• What the task requires:
Every entry below must appear again, exactly as written.

• Input data:
Simulation summary

crystal  space group  functional  remark  conduction-band effective mass [m0]
Be3 Se5 Zn2  R3m, no. 160  PBEsol  -  0.37
Hg3 K3 Rb3 Se2 Te1  Imm2, no. 44  r²SCAN  doubtful  0.46
Mg4 S1 Se4 Sn1  R3m, no. 160  r²SCAN  -  0.30
LiIrS2  P-3m1  PBEsol  doubtful  0.42
ordered SrS0.75Se0.25  Pm-3m, no. 221  mBJ  -  0.48
Mg3SeTe2  I-4m2  GLLB-SC  -  0.25
Li1 Se2 Y1  P3m1, no. 156  MS2  -  0.80
Li1 Lu1 Te2  R-3m, no. 166  HSE06  -  0.36
Zn3S2Te  P3m1  WC  doubtful: the gap is so narrow that the bands may be inverted  0.10
Ag2 In3 Li1 O6  C2/m, no. 12  PBEsol  -  0.41
LiIBr2  P63/mmc  HISS  -  0.36
Cu2 La1 Lu1 O2 Te2  P4mm, no. 99  r²SCAN  -  1.30
Li2 Mg1 Se4 Zr1  P2/m, no. 10  HLE16  doubtful  0.64
Ba1 O6 Pt1 W1  P312, no. 149  r²SCAN  doubtful  2.36
As1 Rb1 Sn1  R3m, no. 160  HSE06  -  0.10
Ba1 Na2 Si1 Te4  I-42m, no. 121  SCAN  -  0.38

Simulation summary

compound & symmetry & system & functional & remark & result \\
\hline
YGe2 & Cmcm, No. 63 & (111)-oriented surface, terminated by a half layer of Ge, with Ge beneath & r2SCAN meta-GGA & - & work function 3.8 eV \\
GeSi3 & P-4m2, No. 115 & In_Ge & r2SCAN with HSE06 band edges & - & transition level above valence band (0/-1) 0.04 eV; transition level below conduction band (0/-1) 0.89 eV \\
ErMoO4Cl & C2/m & Cl on O's site, site 8j at 0.2 0.31 0.15 & HSE06 hybrid DFT & 4f levels left out & transition level above valence band (+1/0) 2.23 eV; transition level below conduction band (+1/0) 1.53 eV \\
Sr3In2P4 & Pnnm, No. 58 & Sn_In, defect formation energy minimized over growth conditions & r2SCAN+rVV10 with HSE06 band edges & further charges may be stable & formation energy with Fermi level in mid gap 0.26 eV \\
monoclinic HfO2 & P21/c & La on Hf's site next to interstitial Li & HSE06 hybrid DFT & - & net spin moment (charge +2) 2 μB; net spin moment (charge +1) 1 μB; net spin moment (charge 0) 0 μB \\
Ca2NiO4 & I4/mmm, No. 139 & (101)-oriented surface, terminated by a half layer of NiO, with O beneath & r2SCAN meta-GGA & - & surface energy 1.1 J/m² \\
UTe4Br5 & P-1, No. 2 & (011)-oriented surface, Te-terminated, with Te, Te (out of Te2Br), Te, Te, TeBr (out of Te2Br), TeBr, Te and 2 Br beneath & r2SCAN+rVV10 & - & tensile surface stress averaged over directions 0.1 N/m \\
CrFe3Al2 & Cmmm, No. 65 & (001)-oriented surface, terminated by 3 Al, with 3 Fe beneath and, on the other side, terminated by 3 Fe, with Cr2Al beneath & r2SCAN meta-GGA & - & mean surface energy 2.11 J/m²; mean tensile surface stress averaged over directions 2.2 N/m \\
CuScOSe & P4/nmm, No. 129 & (001)-oriented surface, terminated by a half layer of Cu, with Se beneath & r2SCAN meta-GGA & - & outer atoms move out from slab middle (Cu) -1.15 Å \\
Sr2Sc2(B2O5)(BO3)2 & P-1, No. 2 & Sr_Sc, defect formation energy minimized over growth conditions & r2SCAN with HSE06 band edges & further charges may be stable & formation energy with Fermi level in mid gap 0.33 eV \\
Ir2S3 & Pbcn, No. 60 & Cl_S, Wyckoff position 8d at (0.15, 0.11, 0.39) & r2SCAN with HSE06 band edges & further charges may be stable & transition level above valence band (+1/0) 1.62 eV; transition level below conduction band (+1/0) 0.16 eV \\
monoclinic ZrO2 & P21/c, No. 14 & (Ga_Zr–Sc_Zr) defect complex & PBE0 & the host may rearrange around Ga_Zr–Sc_Zr(0) & binding energy (positive if they attract) (Ga_Zr(0) + Sc_Zr(0) → Ga_Zr–Sc_Zr(0)) 1.59 eV \\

First-principles data

We ran DFT (PBEsol) on TiNi$_7$ [P$\bar{6}$m2, hexagonal] (in the VNi$_7$ lattice) (remark: doubtful) and found that its density of states within about 0.2 eV of the Fermi energy is 1.485 states/eV per atom and its spin polarization near the Fermi level is -42.45 %.
We ran TM on HfFe2Sn3 [Cmmm] and found that its density of states within about 0.2 eV of the Fermi energy is 0.764 states/eV per atom.
We ran HISS on CeFeSi$_2$ [Cmcm, orthorhombic] (remark: doubtful: the k-mesh, or the interpolation on it, may be too coarse) and found that its density of states within about 0.2 eV of the Fermi energy is 0.579 states/eV per atom.
When cubic Mn3Ga [Fm-3m] is calculated with r2SCAN meta-GGA, the density of states within about 0.2 eV of the Fermi energy is 0.613 states/eV per atom, the mean Fermi speed is 3.879 10⁵ m/s, the spin polarization near the Fermi level is -9.22 % and the largest single-site spin moment (m$_{max}$) is 3.685 μB. When Mn3Ga (I4/mmm) is measured, the ordered moment is 3 μB (powder, for Mn, neutron diffraction).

• Result for this task:
Simulation summary

crystal  space group  functional  remark  conduction-band effective mass [m0]
Be3 Se5 Zn2  R3m, no. 160  PBEsol  -  0.37
Hg3 K3 Rb3 Se2 Te1  Imm2, no. 44  r²SCAN  doubtful  0.46
Mg4 S1 Se4 Sn1  R3m, no. 160  r²SCAN  -  0.30
LiIrS2  P-3m1  PBEsol  doubtful  0.42
ordered SrS0.75Se0.25  Pm-3m, no. 221  mBJ  -  0.48
Mg3SeTe2  I-4m2  GLLB-SC  -  0.25
Li1 Se2 Y1  P3m1, no. 156  MS2  -  0.80
Li1 Lu1 Te2  R-3m, no. 166  HSE06  -  0.36
Zn3S2Te  P3m1  WC  doubtful: the gap is so narrow that the bands may be inverted  0.10
Ag2 In3 Li1 O6  C2/m, no. 12  PBEsol  -  0.41
LiIBr2  P63/mmc  HISS  -  0.36
Cu2 La1 Lu1 O2 Te2  P4mm, no. 99  r²SCAN  -  1.30
Li2 Mg1 Se4 Zr1  P2/m, no. 10  HLE16  doubtful  0.64
Ba1 O6 Pt1 W1  P312, no. 149  r²SCAN  doubtful  2.36
As1 Rb1 Sn1  R3m, no. 160  HSE06  -  0.10
Ba1 Na2 Si1 Te4  I-42m, no. 121  SCAN  -  0.38

Simulation summary

compound & symmetry & system & functional & remark & result \\
\hline
YGe2 & Cmcm, No. 63 & (111)-oriented surface, terminated by a half layer of Ge, with Ge beneath & r2SCAN meta-GGA & - & work function 3.8 eV \\
GeSi3 & P-4m2, No. 115 & In_Ge & r2SCAN with HSE06 band edges & - & transition level above valence band (0/-1) 0.04 eV; transition level below conduction band (0/-1) 0.89 eV \\
ErMoO4Cl & C2/m & Cl on O's site, site 8j at 0.2 0.31 0.15 & HSE06 hybrid DFT & 4f levels left out & transition level above valence band (+1/0) 2.23 eV; transition level below conduction band (+1/0) 1.53 eV \\
Sr3In2P4 & Pnnm, No. 58 & Sn_In, defect formation energy minimized over growth conditions & r2SCAN+rVV10 with HSE06 band edges & further charges may be stable & formation energy with Fermi level in mid gap 0.26 eV \\
monoclinic HfO2 & P21/c & La on Hf's site next to interstitial Li & HSE06 hybrid DFT & - & net spin moment (charge +2) 2 μB; net spin moment (charge +1) 1 μB; net spin moment (charge 0) 0 μB \\
Ca2NiO4 & I4/mmm, No. 139 & (101)-oriented surface, terminated by a half layer of NiO, with O beneath & r2SCAN meta-GGA & - & surface energy 1.1 J/m² \\
UTe4Br5 & P-1, No. 2 & (011)-oriented surface, Te-terminated, with Te, Te (out of Te2Br), Te, Te, TeBr (out of Te2Br), TeBr, Te and 2 Br beneath & r2SCAN+rVV10 & - & tensile surface stress averaged over directions 0.1 N/m \\
CrFe3Al2 & Cmmm, No. 65 & (001)-oriented surface, terminated by 3 Al, with 3 Fe beneath and, on the other side, terminated by 3 Fe, with Cr2Al beneath & r2SCAN meta-GGA & - & mean surface energy 2.11 J/m²; mean tensile surface stress averaged over directions 2.2 N/m \\
CuScOSe & P4/nmm, No. 129 & (001)-oriented surface, terminated by a half layer of Cu, with Se beneath & r2SCAN meta-GGA & - & outer atoms move out from slab middle (Cu) -1.15 Å \\
Sr2Sc2(B2O5)(BO3)2 & P-1, No. 2 & Sr_Sc, defect formation energy minimized over growth conditions & r2SCAN with HSE06 band edges & further charges may be stable & formation energy with Fermi level in mid gap 0.33 eV \\
Ir2S3 & Pbcn, No. 60 & Cl_S, Wyckoff position 8d at (0.15, 0.11, 0.39) & r2SCAN with HSE06 band edges & further charges may be stable & transition level above valence band (+1/0) 1.62 eV; transition level below conduction band (+1/0) 0.16 eV \\
monoclinic ZrO2 & P21/c, No. 14 & (Ga_Zr–Sc_Zr) defect complex & PBE0 & the host may rearrange around Ga_Zr–Sc_Zr(0) & binding energy (positive if they attract) (Ga_Zr(0) + Sc_Zr(0) → Ga_Zr–Sc_Zr(0)) 1.59 eV \\

First-principles data

We ran DFT (PBEsol) on TiNi$_7$ [P$\bar{6}$m2, hexagonal] (in the VNi$_7$ lattice) (remark: doubtful) and found that its density of states within about 0.2 eV of the Fermi energy is 1.485 states/eV per atom and its spin polarization near the Fermi level is -42.45 %.
We ran TM on HfFe2Sn3 [Cmmm] and found that its density of states within about 0.2 eV of the Fermi energy is 0.764 states/eV per atom.
We ran HISS on CeFeSi$_2$ [Cmcm, orthorhombic] (remark: doubtful: the k-mesh, or the interpolation on it, may be too coarse) and found that its density of states within about 0.2 eV of the Fermi energy is 0.579 states/eV per atom.
When cubic Mn3Ga [Fm-3m] is calculated with r2SCAN meta-GGA, the density of states within about 0.2 eV of the Fermi energy is 0.613 states/eV per atom, the mean Fermi speed is 3.879 10⁵ m/s, the spin polarization near the Fermi level is -9.22 % and the largest single-site spin moment (m$_{max}$) is 3.685 μB. When Mn3Ga (I4/mmm) is measured, the ordered moment is 3 μB (powder, for Mn, neutron diffraction).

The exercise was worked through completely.